Section 2.14. Taxes; Withholding; Payments Free of Taxes.
(a) Payments Without Deduction or Withholding. Any and all payments by or on account of any obligation of a Credit Party under any Credit Document shall be made free and clear of and without deduction or withholding for any Taxes; provided that if any applicable law requires the deduction or withholding of any Tax from any such payment, then such Credit Party shall make such deduction or withholding and timely pay the full amount deducted or withheld to the relevant Governmental Authority in accordance with applicable law and, if such Tax is an Indemnified Tax, then the sum payable by the applicable Credit Party shall be increased as necessary so that after making all such deductions (including such deductions applicable to additional sums payable under this Section 2.14) the Administrative Agent or a Lender receives an amount equal to the sum it would have received had no such deductions been made.
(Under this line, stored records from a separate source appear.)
First-principles data

tetragonal Yb$_{2}$MgSi$_{2}$ (P4/mbm, No. 127) | r2SCAN+rVV10 | volume 21.5 A^3/atom
orthorhombic MgIr$_{3}$ (Imm2, No. 44) | r²SCAN | volume 14.4 A^3/atom
W2C (P-31m) | r²SCAN | volume 12.5 A^3/atom
rhombohedral Ba$_{4}$CeO$_{6}$ (R$\bar{3}$c, No. 167) | r²SCAN | volume 19.4 A^3/atom
hexagonal RbLaO$_{2}$ (P6$_{3}$/mmc, No. 194) | r²SCAN | volume 19.8 A^3/atom [experiment: RbLaO2 (R-3m): volume = 19.82 Å³/atom (diffraction)]
cubic Pd$_{2}$CdPb (Fm$\bar{3}$m, No. 225) | r²SCAN | volume 18.5 A^3/atom
orthorhombic AlTaO$_{4}$ (aluminum orthotantalate) (Cmmm, No. 65) | r2SCAN+rVV10 | volume 10.2 A^3/atom [experiment: AlTaO4 (C2/m): volume = 11.73 Å³/atom (diffraction)]
cubic perovskite strontium titanium trioxide | rev-vdW-DF2 | volume 12.0 A^3/atom [experiment: volume = 11.85 Å³/atom (diffraction)]
tetragonal Ni$_{2}$PtBe$_{2}$ (P4/nmm, No. 129), non-spin-polarized | GGA-PBE | volume 10.4 A^3/atom
rhombohedral Ni$_{5}$S$_{8}$ (R$\bar{3}$m, No. 166) | GGA-PBE | volume 15.7 A^3/atom
triclinic Nd$_{2}$P$_{2}$SeS (P$\bar{1}$, No. 2) | r²SCAN | volume 22.9 A^3/atom
rutile-type zirconium(IV) oxide | r2SCAN+rVV10 | volume 12.8 A^3/atom [experiment: ZrO2 (P21/c): volume = 11.74 Å³/atom (diffraction)]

(b) Payment of Other Taxes. Each applicable Credit Party shall timely pay to the relevant Governmental Authority in accordance with applicable law, or at the option of the Administrative Agent timely reimburse it for the payment of, any Other Taxes of such Credit Party.
(c) Indemnification. Each Credit Party shall indemnify the Administrative Agent and any Lender pursuant
to this Section 2.14 within ten (10) days after demand therefor, for the full amount of any Indemnified Taxes (including Indemnified Taxes imposed or asserted on or attributable to amounts payable under this Section 2.14) payable or
paid by the Administrative Agent or such Lender and any reasonable expenses arising therefrom or with respect thereto. A certificate as to the amount of such payment or liability delivered to the Borrower by a Lender (with a copy to the
Administrative Agent), or by the Administrative Agent on its own behalf or on behalf of a Lender, shall be conclusive absent manifest error. In addition, the Credit
Parties shall indemnify the Administrative Agent or Lender within ten (10) days after demand therefor, for any incremental Taxes that may become
payable by the Administrative Agent or such Lender as a result of any failure of any Credit Party to pay any Taxes when due to the appropriate Governmental Authority or to deliver to the Administrative Agent, pursuant to clause (d), documentation
evidencing the payment of Taxes.
(d) Evidence of Payments. As soon as practicable after any payment of Taxes by any Credit Party to a Governmental Authority pursuant to this Section 2.14, such Credit Party shall deliver to the Administrative Agent the original or a certified copy of a receipt issued by such Governmental Authority evidencing such payment, a copy of the return reporting such payment or other evidence of such payment reasonably satisfactory to the Administrative Agent.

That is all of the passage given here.